This version of the Carl Zeiss Jena Tessar 50mm f/2.8 was made from 1964 to 1967, it is called “zebra” by many people because it has a barrel that has striped rings. Unlike the older Carl Zeiss Jena 50mm f/2.8 Tessar the iris could be actuated automatically but it now only has a 6-bladed iris instead of the circular one of the older versions including the semiautomatic version. This lens used to be the best 50mm Tessar of its time and it was nicknamed “adler auge” or “eagle-eye” because its sharpness. While I think that the older version sort of fell-short in this regard I think this one truly lived-up to that nickname and you will see why soon.

The build is typical of Carl Zeiss Jena lenses from this era meaning it’s all-metal. the engravings are easy-to-see but the depth-of-field scale seems to be rather vague because they’re not color-coded unlike what we’re used to seeing with Nikkors. The aluminum barrel feels nice and it also helps to keep this light but it is still quite substantial when you hold it and not flimsy at all. There’s a small tab at the base which you’re able to depress in order to stop the iris down for depth-of-field preview or metering through-the-lens.

It has the classic 4-elements-in-3-groups of a true-Tessar which is identical to the old silver Carl Zeiss Jena 50mm f/2.8 Tessar. While many people believe that the optics were never changed I suspect that a minor revision had been made in order to account for the different blend of optical glass used on this. I do not have evidence of this but the performance increase convinces me that something did change. It does have better coatings compared to the older one but that alone won’t give you such a big difference when it comes to performance specially when shooting wide-open.

The best way to use this is to shoot it with a native M42 camera such as an Asahi Pentax Spotmatic. I don’t like shooting with this using the German cameras that I have because of their dim viewfinders, they don’t feel as good too when it comes to ergonomics.

Handling can be rather confusing because the aperture and focusing rings feel the same to your fingers. I sometimes accidentally turn either rings when operating it which is a small annoyance but you’ll get used to this soon.

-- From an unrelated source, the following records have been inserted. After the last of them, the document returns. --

DFT results

TASK predicts that ordered Hf0.75Ti0.25SSe [Pm] has a theoretical direct band gap of 0.888 eV.
GW (G0W0 from r²SCAN) predicts that an ultrathin sheet of WSTe [R3m] (4 monolayers) has a theoretical direct band gap of 2.164 eV.
HSE06+D3(BJ) gives an ultrathin sheet of ordered InTe0.5Se0.5 [P-3m1] (2 monolayers) a theoretical direct band gap of 1.647 eV.
PBE0@PBE gives an ultrathin sheet of ordered GaTe0.5Se0.5 [P3m1] (3 monolayers) a theoretical direct band gap of 1.929 eV. As measured, GaTe0.5Se0.5 (alloy, monoclinic, C2/m) has a band gap of 1.8 eV (nanostructure, photoluminescence).
LDA (VWN) predicts that an ultrathin sheet of AsSeCl [C2/m] (3 monolayers) has a theoretical direct band gap of 1.237 eV.
TASK predicts that the (110) surface plane of Al2Se3 (aluminum selenide) [Imm2] (film 18.1 angstroms in thickness) has a theoretical direct band gap of 3.318 eV. When bulk Al2Se3 (defect wurtzite, P63mc) is measured, the band gap is 3.1 eV (300 K).
HSE06 gives the ordered LaNiAs0.5P0.5 (11-20) surface [P-6m2] (film 6.1 angstroms in thickness) a theoretical direct band gap of 0.573 eV.
HSE06 gives the (101) surface of MgGa2Te4 [I-42m] (10.7 Å film) a theoretical direct band gap of 2.010 eV.
PBEsol gives the (100) surface of Ga3PAs2 [C2] (11.8 Å film) a theoretical direct band gap of 0.860 eV.
HSE06 predicts that the (010) surface of TiGa2F8 [C2/m] (6.9 Å film) has a theoretical direct band gap of 4.638 eV.
PBEsol gives BiLi2CsBr6 [R-3] a theoretical direct band gap of 3.387 eV.
HSEsol predicts that the Ge3SSeTe (010) surface [Cm] (film 9.9 angstroms in thickness) has a theoretical direct band gap of 1.082 eV.
HSE06 predicts that the (100) surface of ZrTiO4 [P-421m] (4.7 Å film) has a theoretical direct band gap of 5.329 eV. Experimentally, bulk ZrTiO4 (alloy, Pbcn) has a band gap of 3.65 eV (diffuse reflectance at room temperature).
HSE06 predicts that the (100) surface plane of NbAsO5 (niobium oxide arsenate) [P4/n] (film 13.2 angstroms in thickness) has a theoretical direct band gap of 4.281 eV.
HSE06 gives the (010) surface plane of Cu2O3 (copper(III) oxide) [Fdd2] (film 14.9 angstroms in thickness) a theoretical direct band gap of 1.550 eV.
HSEsol predicts that the Mg3SSe2 (100) surface [Immm] (film 5.7 angstroms in thickness) has a theoretical direct band gap of 1.168 eV.
N12-SX gives Li2RaGeSe4 [I-42m] a theoretical direct band gap of 2.505 eV.
HSE06 predicts that the Ag2K2GeSe4 (001) surface [Fddd] (film 10.7 angstroms in thickness) has a theoretical direct band gap of 2.710 eV.
r2SCAN gives the BiCuSF2 (100) surface [Cmcm] (film 5.8 angstroms in thickness) a theoretical direct band gap of 2.266 eV.
r2SCAN predicts that the Bi2SrO6 (11-20) surface [P-31m] (film 11.2 angstroms in thickness) has a theoretical direct band gap of 1.235 eV.
SOGGA gives the CdKRbO2 (110) surface [I4mm] (film 11.3 angstroms in thickness) a theoretical direct band gap of 1.694 eV.
HSE06 gives the Zn2TlCsSb2 (11-20) surface [P-3m1] (film 4.5 angstroms in thickness) a theoretical direct band gap of 1.514 eV.
HSE06 predicts that the (010) surface of Ga3AlN2As2 [Cm] (7.1 Å film) has a theoretical direct band gap of 1.445 eV.
HSE06 predicts that the (110) surface plane of InNbO4 (indium niobate) [C2/m] (film 11.1 angstroms in thickness) has a theoretical direct band gap of 5.008 eV.
r2SCAN gives the (10-11) surface of InSnBr3 [R-3] (12.8 Å film) a theoretical direct band gap of 2.193 eV.
HSE06 predicts that PtSr2H6 [Cmce] has a theoretical direct band gap of 2.211 eV.
HISS+SOC gives the (100) surface of Si2GeSn [P2/m] (13.3 Å film, hydrogen-capped) a theoretical direct band gap of 0.879 eV.
HSE03 predicts that the ordered Mg0.4Cd0.6Te (100) surface [C2] (film 5.1 angstroms in thickness) has a theoretical direct band gap of 2.161 eV. As measured, Mg0.4Cd0.6Te (alloy, F-43m) has a band gap of 2.35 eV (film, 5 K).
HSE06+D3 predicts that an ultrathin sheet of Zr2HfS6 [R-3] (2 monolayers) has a theoretical direct band gap of 2.450 eV.
HSE12s gives the (010) surface plane of SrSiO3 (strontium metasilicate) [Pna21] (film 22.5 angstroms in thickness) a theoretical direct band gap of 5.592 eV.
TASK gives the ordered In0.6Ga0.4P0.2Sb0.8 (100) surface [Imm2] (film 8.8 angstroms in thickness) a theoretical direct band gap of 1.157 eV.
HSEsol predicts that the MgRb2Cl2Br2 (100) surface [I4/mmm] (film 12.5 angstroms in thickness) has a theoretical direct band gap of 4.997 eV.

The M42 version is the most expensive one because it’s simplest to adapt and the barrel profile is clean without anything that could catch your fingers. It’s a nice lens to adapt for your Nikon Z cameras but you’re going to need an adapter with the correct height as not all M42 adapter have the same specifications, the M42 mount has at least 2 variants with very small variations so some will be able to focus to infinity or just pass that. This is something that not a lot of people are aware of. You will also want an adapter with a wall just behind the mount so the actuator’s pin will be depressed, allowing you to use it normally without having to depress the small tab at the base of the lens to stop the iris down.

The barrel looks deceptively simple but it’s overengineered inside. To me, it looks like the engineer in charge of this doesn’t seem to have any love for life at all. I don’t think you would be if you’re working for a VEB (Volkseigener Betrieb). In fact, it has such a notorious reputation as one of the most frustrating lenses to overhaul and some even consider this as sort a test to see if you’re an accomplished repairer of vintage German lenses.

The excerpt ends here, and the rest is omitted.